"Double Date" is the seventeenth episode in the second season of the NBC family sitcom Family Ties. It originally aired on February 16, 1984, and is the thirty-ninth episode of the series overall.
Synopsis[]
Alex is turned down when he asks his dream girl Jocelyn to the senior prom, and then invites the more unassuming Rachel. But when Jocelyn becomes available again, Alex finds himself with two dates, and devises a plan to take them both.
Plot[]
Alex is chairman of the senior prom committee and see to all the preparations. He asks Jocelyn Clark (played by Jami Gertz), but she is already going with someone else. Because of the rejection he invites Rachel Miller (played by Daphne Zuniga), someone not his first choice, but who cares more about him. She accepts. But when Jocelyn's boyfriend breaks their date to the prom, she comes back to Alex and asks him to go to the prom. He accepts. Alex develops an elaborate plan on how to entertain both girls (without either of them knowing about the other). Alex ends up in an interesting spot at the end.
Cast[]
Starring[]
- Meredith Baxter as Elyse Keaton
- Michael Gross as Steven Keaton
- Michael J. Fox as Alex P. Keaton
- Justine Bateman as Mallory Keaton
- Tina Yothers as Jennifer Keaton
Guest Starring[]
- Jami Gertz as Jocelyn Clark
- Marc Price as Skippy Handelman
- Terry Wills as Dr. Schulte
- Daphne Zuniga as Rachel Miller
Co-Starring[]
Quotes[]
- Alex: "I admit, my uh, credibility is a bit suspect right now."

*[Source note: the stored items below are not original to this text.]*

Calculated properties

With r²SCAN, we obtain for Li₁₂Ca₄La in P6̄m2, no. 187 a formation energy of 0.04 eV per atom.
With r²SCAN, we obtain for V3Re3BeSi2 in P-62m a shear modulus of 140.6 GPa and a Young's modulus of 358 GPa.
Calculations on ThTaN₃ in R3c, no. 161 with r²SCAN yield a volume of 13.3 Å³ per atom.
With r²SCAN+rVV10, we obtain for Tl₃InCl₄ in R3m, no. 160 a volume of 29.7 Å³ per atom.
Calculations on tetragonal PtS with r²SCAN yield a bulk modulus of 144 GPa.
Calculations on Li₂CuO₂ in Immm, no. 71 with r²SCAN yield a bulk modulus of 101 GPa.
With GGA-PBE, we obtain for U₂W in P6/mmm, no. 191 a volume of 18.7 Å³ per atom.
With r²SCAN, we obtain for LiNdS₂ in Cm, no. 8 a volume of 22.9 Å³ per atom.
With r²SCAN, we obtain for La₂NiFeO₆ in R3̄, no. 148 a largest atomic moment of 3.72 μB, a magnetisation of 0.10 T, a size of the spin polarisation at Fermi level of 100 % and a lead of parallel spins over the best other order of -37 meV per magnetic atom.
With r²SCAN+U, we obtain for CuVF₆ in P4/mmm, no. 123 a largest atomic moment of 0.79 μB, a magnetisation of 0.00 T, a size of the spin polarisation at Fermi level of 0.0 % and a lead of parallel spins over the best other order of -61 meV per magnetic atom.
With r²SCAN, we obtain for Li₃InO₃ in P3̄1c, no. 163 a formation energy of -1.95 eV per atom.
With r²SCAN, we obtain for MgZnO₂ in P4/mmm, no. 123 a formation energy of -2.26 eV per atom.
Calculations on LuIrBe in Imm2 with r²SCAN yield a volume of 16.0 Å³ per atom.
Calculations on RbNiO₂ in C2/m, no. 12 with r²SCAN+U yield a largest atomic moment of 1.09 μB, a magnetisation of 0.00 T and a lead of parallel spins over the best other order of -8 meV per magnetic atom.
With r²SCAN, we obtain for Fe₅Pd₃B in Pm, no. 6 a largest atomic moment of 3.07 μB, a magnetisation of 0.00 T, a size of the spin polarisation at Fermi level of 0.0 % and a lead of parallel spins over the best other order of -6 meV per magnetic atom.
With r²SCAN+rVV10, we obtain for PbU₂O₄Cl₄ in P2/m, no. 10 a calculated band gap of 1.07 eV.
Calculations on Co₄NiPt in C2, no. 5 with r²SCAN yield a largest atomic moment of 2.05 μB, a magnetisation of 1.44 T, a size of the spin polarisation at Fermi level of 71 % and a lead of parallel spins over the best other order of 111.9 meV per magnetic atom.
Calculations on Th₂CF₂ in R3̄m, no. 166 with r²SCAN+rVV10 yield a formation energy of -2.40 eV per atom.
Calculations on Zr₃Ti₃P₂S₄ in P3m1, no. 156 with r²SCAN yield a density of 5.01 g/cm³, a cohesive energy of 5.71 eV/atom and a states at Fermi level of 0.571 per eV per atom.
With GGA-PBE, we obtain for NdAuSn in P63mc a density of 10.02 g/cm³, an energy above competing phases of 11 meV/atom and a states at Fermi level of 0.17 per eV per atom.
In the lab, AlPO4 (I-4) shows a volume of 12.94 Å³/atom (diffraction). Calculations on AlPO₄ in I4̄, no. 82 with r²SCAN yield a volume of 15.3 Å³ per atom.
Calculations on KCrTi2O6 in C2/m with r²SCAN+U yield a formation energy of -2.89 eV per atom.
With r²SCAN, we obtain for Ta2CN in P63/mmc a bulk modulus of 329 GPa.
With GGA-PBE, we obtain for KCaH3 in Pnma a density of 1.54 g/cm³, an energy above competing phases of 37 meV/atom and a cohesive energy of 2.30 eV/atom.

- Skippy: "Tonight, Alex and I have a date with dentistry!"
- Alex: "Destiny, Skip. Destiny."
Trivia[]
- Rachel chose the theme of the prom as "Gone with the Wind". Alex had suggested "Sunset on Wall Street".
- Jennifer relates her poem that was read in front of her class: "We live in a shadow of nuclear bomb. One day we're here, the next we're gone." (A theme much more common in 1984 than the present - The Day After, an eerily-real movie about nuclear war, had been broadcast November 20, 1983.) A later episode "Don't Know Much About History" features another poem about nuclear war. Jennifer writes another poem in "My Brother's Keeper".
- Skippy is helping Alex pull off his master plan, and one final thing Skippy is to do if things go badly is to open the floor of the gymnasium over the swimming pool (a la It's a Wonderful Life). Alex says, "Let's hope it doesn't come to that."
- Terry Wills appears in one of his seven episodes of the show.
- Rachel suggests three bands for the music: "Bloody Awful", "Return of the Dead", and "Liver Damage".
- Elyse remembers her prom with Steven when the band played "Our Day Will Come".
- Stunningly, Skippy is the voice of reason in Alex's love life dilemma. Skippy believes Alex has one date too many, but Alex says, "No, Skip. That's one me too few."
- Skippy flashes a badge inside his pink tuxedo saying, "Official prom business".